But despite compelling evidence, all but a few forward-thinking fashion brands are yet to reap the rewards.

The fashion merchandising chasm

Online merchandising, carried out manually, can never deliver the sales growth required to justify fashion retailers’ huge investment in driving quality traffic to their online stores. 

Quite simply there are not enough available merchandisers, nor hours in the day, to effectively analyse the vast amounts of customer and product data required to optimise product exposure across catalogues running to tens of thousands of SKUs - much less, to do so in real time.

And there is no reason to believe that the old approaches will drive conversion rates above single figures - where they have stubbornly remained for years.  

Everything from largely flat sales to inefficient use of resources, to the all-important sales and profit figures makes plain that a new approach is well overdue.
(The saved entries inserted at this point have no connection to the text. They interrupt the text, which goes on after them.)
Mg2LaZn4 [I4/mmm], (100) slab, film 3.5 angstroms in thickness by r2SCAN+SOC → WF 3.9 eV
perovskite Ti3AlC, zinc on the aluminum site, 1/8 substitution by LDA (remark: doubtful: it includes the strain energy of another functional's geometry) → substitution energy 0.5 eV
Mn4Fe2GeSi [P-4m2], gallium on the germanium site, 1/4 substitution by r2SCAN (remark: doubtful: the run may have ended in a false, metastable or unconverged electronic or spin state) → average DOS within approximately ±0.4 eV of the Fermi level 0.650 states/eV per atom, near-E_F spin polarization -4.77 %, total spin moment per cell 63.03 μB, largest atomic spin magnetic moment 3.405 μB
Ag2Cd4Tl2S7Cl [Cm], dopants close together by r2SCANh → calculated gap between the highest occupied and lowest unoccupied levels 0.908 eV
Na2LaSbTe3S [Pm] by PBEsol (remark: doubtful) → effective mass of electrons 0.25 m_e
Ni2ZnSnPb3 [Cm] by HSE06 → cell volume per atom 21 Å³/atom
ordered MoS1.75Te0.25 [P3m1], neutral vacancy on the sulfur sublattice (site 3 of 7), cell size N_atoms = 36 by LDA → calculated gap between the highest occupied and lowest unoccupied levels 0.000 eV
CaCu2Sb2O4Se2 [P-1] by rVV10 → average DOS within approximately ±0.4 eV of the Fermi level 0.436 states/eV per atom
SrGa2O4 [I-42d], neutral strontium self-interstitial, 28-atom supercell, elemental reference states by r2SCAN+D3(BJ) → E_f 2.4 eV
BaN3Cl [P2_1/m], neutral nitrogen antisite on the chlorine site, 30-atom supercell, elemental reference states by r2SCAN → E_f 6.7 eV
Sc2PdCu2 [I4/mmm], (101) slab, film 9.6 angstroms in thickness by r2SCAN → surface energy σ 1.9 J/m2
BaYAuTe3 [Cmcm] by PBEsol → hole eff. mass (directional harmonic avg.) 0.240 m_e, median optical excitation energy 3.368 eV
PdCu4Zn5 [P4/mmm] by HSE06 (remark: doubtful: it includes the strain energy of another functional's geometry) → enthalpy of formation -0.2 eV per atom
Y2Ge3 [Immm], (001) slab, film 12.5 angstroms in thickness by LDA → WF 2.5 eV
Hf2InC [R3m], (11-20) slab, film 4.9 angstroms in thickness by vdW-DF (remark: doubtful: it includes the strain energy of another functional's geometry) → surface energy σ 2.0 J/m2
Ti2N2S [Cmc2_1] by HSE06 → calculated energy band gap 2.2 eV
lithium niobite (LiNbO2) by GW (G₀W₀@HSE06) (remark: doubtful) → calculated maximum gap around the Fermi energy 2.656 eV
Sc4FeTe [C2/c], (010) surface, 12.1 Å film by HISS → WF 3.1 eV
RhPSe [P2_13] by AM05 → strong-absorption edge at α = 10 × 10⁴ cm⁻¹ 1.670 eV, R at 589 nm 53.16 %, n at 589 nm 5.494, k (589 nm) 2.179, n at 193 nm 1.373, k (193 nm) 2.097
TiVW [P4/nmm], (100) slab, film 7.7 angstroms in thickness by HSE06 → average DOS within approximately ±0.2 eV of the Fermi level 0.627 states/eV per atom
FeNi5 [Cmmm], (010) surface, 10.4 Å film by PBEsol → WF 4.9 eV
Au8Ge [I4/mmm], neutral germanium antisite on the gold site (next to 11 Au and 1 Ge), cell size N_atoms = 27 by LDA → average DOS within approximately ±0.4 eV of the Fermi level 0.332 states/eV per atom
MoNiAu2 [P4mm] by HSE06 → calculated energy band gap 0.0 eV
YCuP [P-6m2], (11-20) surface, 11.7 Å film by HISS (remark: doubtful) → average DOS within approximately ±0.2 eV of the Fermi level 0.452 states/eV per atom
Sn4Si9C [Cm] by PET-OMat-S (machine-learned potential) → Θ_D (elastic) 361.5 K
Sc3Ru2Au [P4/mmm] by r2SCAN → cell parameter a 3.273 Å, lattice parameter c 9.686 Å, density ρ 8.547 g cm⁻³, mean NN distance 2.779 Å, mean bond length at the Au site for 14-fold coordination 3.062 Å
Y3RuIn3Ge2 [P-62m] by r2SCAN → cell volume per atom 22 Å³/atom
Na2FeBr4 [Cmmm], tellurium on the bromine site (4-fold site), 1/16 substitution by SCAN+rVV10 → calculated maximum gap around the Fermi energy 0.601 eV, calculated gap between the highest occupied and lowest unoccupied levels 0.000 eV
ordered Mg0.8Zn0.2Rh [P4/mmm], (110) slab, film 4.3 angstroms in thickness by r2SCAN+SOC → average DOS within approximately ±0.2 eV of the Fermi level 1.371 states/eV per atom
CoTcCl6 [P-31m] by PBEsol+DMFT → largest paramagnetic-state d-shell local moment at long times 2.833 μB, max. instantaneous d moment 2.973 μB
TiRuRhZn [F-43m], (110) slab, film 10.6 angstroms in thickness by HSE06 → WF 4.5 eV
NbVF6 [Fm-3m], molybdenum on the niobium site, 1/4 substitution by r2SCAN+rVV10 (remark: not the ground state) → average DOS within approximately ±0.4 eV of the Fermi level 0.430 states/eV per atom, near-E_F spin polarization 99.99 %, total spin moment per cell 17 μB, largest atomic spin magnetic moment 2.134 μB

Simulation summary

crystal, symmetry, system, theory, remark, result
anorpiment (As2S3), P-1, "Pb substituting for As (site 1 of 4), 1 in 16", B3LYP, doubtful, total spin magnetic moment of the cell 1 μ_B
Nb2Co2GaSb, I-42d, "(110) surface, 6.1 Å film", PBEsol, -, work function φ 4.24 eV
MnSrSb2(100) surface, "P4/nmm, #129", slab thickness = 6.5 Å, BLYP, not the ground state, work function φ 2.87 eV
Ga3Ru2Mg3, "P-62m, #189", "neutral point defect Ga_Mg, 24-atom supercell, elemental reference states", SCAN, doubtful: it includes the strain energy of another functional's geometry, defect formation enthalpy ΔHf 0.11 eV
InSc3Mg, "Cmcm, #63", -, PET-MAD-S 1.6 (machine-learned potential), -, incompressibility 54 GPa
AlGa4Ir, "I4/mcm, #140", "point defect Ag_Ir, 12.5% Ag-doped", PBEsol, -, density of electronic states g(E) within roughly 0.4 eV on either side of the Fermi level 0.346 states/eV per atom
Nb3TaO10, "P1, #1", "neutral point defect V_Nb (site 2 of 3), 28-atom simulation cell", r2SCAN, -, total spin magnetic moment of the cell 1 μ_B; max. atomic spin moment ms 0.430 μ_B
RbO2F2(100) surface, "C2/m, #12", slab thickness = 10.0 Å, PBEsol, -, E_surf 0.07 J m⁻²
Mg3WO6, P21/c, "(010) surface, 10.6 Å film", rev-vdW-DF2, -, electron affinity χ 3.20 eV
Al3Cu2Ta3(11-20) surface, "P3m1, #156", slab thickness = 8.7 Å, HSE06, doubtful: it includes the strain energy of another functional's geometry, E_surf 1.77 J m⁻²
Fe8RuMo3, "P3m1, #156", "neutral point defect V_Mo (next to 12 Fe and 4 Mo), 36-atom supercell, elemental reference states", PBEsol, -, defect formation enthalpy ΔHf 3.81 eV
PtSe4, "P2_1/c, #14", "two-dimensional crystal, number of layers: 2", r2SCAN+D3(BJ), -, calculated E_gap 0.00 eV
PtGdSi, "I4_1md, #109", -, HSE06, -, density of electronic states g(E) within roughly 0.2 eV on either side of the Fermi level 0.453 states/eV per atom; spin polarisation near the Fermi level 4.09 %; max. atomic spin moment ms 7.148 μ_B
SnCuScS3, "P2_1/m, #11", "neutral point defect Cu_i, 36-atom supercell, elemental reference states", HSE06, doubtful: it includes the strain energy of another functional's geometry, defect formation enthalpy ΔHf 1.07 eV
GaLa3, "P6_3/mmc, #194", "point defect Al_Ga, substituted fraction x = 1/6", WC, -, density of electronic states g(E) within roughly 0.4 eV on either side of the Fermi level 1.110 states/eV per atom
NiLaGe2(001) surface, "Cmcm, #63", slab thickness = 8.4 Å, SG4, doubtful: it includes the strain energy of another functional's geometry, E_surf 1.32 J m⁻²
Sn2PtFeNb2, "I-42d, #122", -, GW (G0W0 from HSE06), -, calculated E_gap 0.50 eV
Ti2CrCN2, Immm, -, HISS, -, density of electronic states g(E) within roughly 0.2 eV on either side of the Fermi level 0.138 states/eV per atom; spin polarisation near the Fermi level -45.03 %; max. atomic spin moment ms 2.524 μ_B
NbTa4C4, "I4/m, #87", "point defect N_C, substituted fraction x = 1/16", r2SCAN, -, a-axis lattice constant 6.987 Å; lattice parameter c 4.467 Å; mean distance between the dopant and its 6 nearest neighbours 2.224 Å; per-atom volume change ΔV/V0 -0.362 %
Mg4YCu2, R-3m, "neutral Y-on-Mg antisite (4-fold site), 28-atom cell", r2SCAN+SOC, -, density of electronic states g(E) within roughly 0.4 eV on either side of the Fermi level 0.458 states/eV per atom
La6Rh11PtGa3As9, C222, -, r2SCAN+D3(BJ)-ATM, -, density of electronic states g(E) within roughly 0.4 eV on either side of the Fermi level 0.629 states/eV per atom
TiIn, -, "(001) film, about 10 Å thick ({10-10} on the underlying hexagonal axes), with Ga for the outermost In", r2SCAN, -, total magnetic moment per atom 0.73 μB per atom
Sb2AsS2, C2/m, -, PBEsol+D3(BJ), -, density of electronic states g(E) within roughly 0.4 eV on either side of the Fermi level 0.047 states/eV per atom
NbYSe4, "I4_1/a, #88", -, vdW-DF, -, atomic volume 28.4 Å^3/atom
ReMoTaS6, "Cm, #8", -, LDA, -, electron effective mass 0.88 m_0
BaSr2Cu3As3, R32, -, MS-B86bl, -, calculated E_gap 0.00 eV
Ga3TeSeS, -, two-dimensional crystal, HSE06, -, calculated largest energy gap near the Fermi level 2.245 eV; calculated energy gap between occupied and unoccupied states 2.245 eV
Hf6NS, P-31c, "neutral N vacancy, 32-atom cell", HSE06, -, density of electronic states g(E) within roughly 0.4 eV on either side of the Fermi level 0.370 states/eV per atom
Ta2NbP, Cmcm, -, PBEsol, without LO-TO splitting, highest phonon wavenumber at q = 0 (without LO–TO splitting) 409 1/cm
ZrHfY4As5P, "Cm, #8", -, PBEsol, -, enthalpy of formation -1.45 eV/atom
InTi3N, "C2/m, #12", "point defect Pb_In, substituted fraction x = 1/6", PBEsol, -, substitution energy 0.33 eV
imiterite (HgAg2S2), -, "(100) surface plane, slab thickness = 11.6 Å", TASK, -, calculated smallest valence-to-conduction band gap at the same k-point 1.603 eV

A solution hiding in plain sight

The only way to truly transform online fashion retail performance is to re-imagine merchandising for the online channel. It’s time to stop trying to shoehorn cumbersome, slow and ill-fitting offline techniques and turn to the power of AI and automation.

Marketing departments are spending more online than all other channels combined to drive qualified traffic to their websites. In the process they are embracing AI in the form of machine learning and predictive analytics, to automatically sniff out and signpost the most likely converting customers.

It’s baffling that once those marketers have delivered that quality traffic, there is a reluctance to use the same techniques where it really matters - in the store.

The sad truth is many merchandisers are simply too concerned about handing over the heavy lifting to a computer – they crave control.

Fashion merchandising, AI and conversion optimisation

The idea that fashion retailers cannot apply AI and automation to online merchandising is nothing short of nonsense. The fact is that the technology and tools required to do for online merchandising what Google is doing for PPC ads already exist - and the results are just as impressive.

For instance, an A/B test by Nordic beauty retailer Kicks pitched two versions of a homepage against each other - one manually produced by merchandisers using their experience and knowledge; the other completely delivered using AI and machine learning.

It came as no surprise to me, to see the automated page produce an eight times higher click-through rate than the manual version, eight times more add to basket events and, where the manual version generated one sale transaction, the automated version succeeded in generating 101 sales transactions. 

Coincidence? Not likely.

It is clear that, if you can combine the great results from traffic generation and the results that AI merchandised websites deliver, there is an opportunity not only to take the horses to water, but to allow them to drink all they want. It’s time to let go.

Let go and grow, or hold on and sink?

But even though the commercial case for automated merchandising is compelling and inarguable, perhaps merchandiser’s reluctance to let go and hand over the heavy lifting to a computer is not such a surprise. 

After all, many are too busy poring over reams of data to look around and see how the discipline is changing. Add to that the idea that handing over the reins to a machine means an end to the grand tradition of visual merchandising - it doesn’t - and misplaced doubt over a computer’s taste in apparel for instance, and the fact that automated merchandising remains the preserve of a forward thinking few, is entirely predictable. 

Online fashion merchandisers are simply having difficulty letting go of what they know and feel safe with. But let go they must, because handing over to the machine means more time on strategic activity - freedom from all those lines of data - greater efficiency and more rewarding day to day jobs. Not to mention more sales, more profit and the chance to finally realise online fashion retail’s full potential.

So, the question is not whether AI can transform online merchandising results; it is which fashion retailers will be the next to make the leap, to let go and grow? They will gain not only transformational results, but lasting competitive advantage as they sell more while delighting and engaging customers.

So now it’s time to complete the circle: the machine can not only help you predict fashion trends and design apparel to suit, but ensure those digital designs are shown to the right shoppers in the right place at the right time.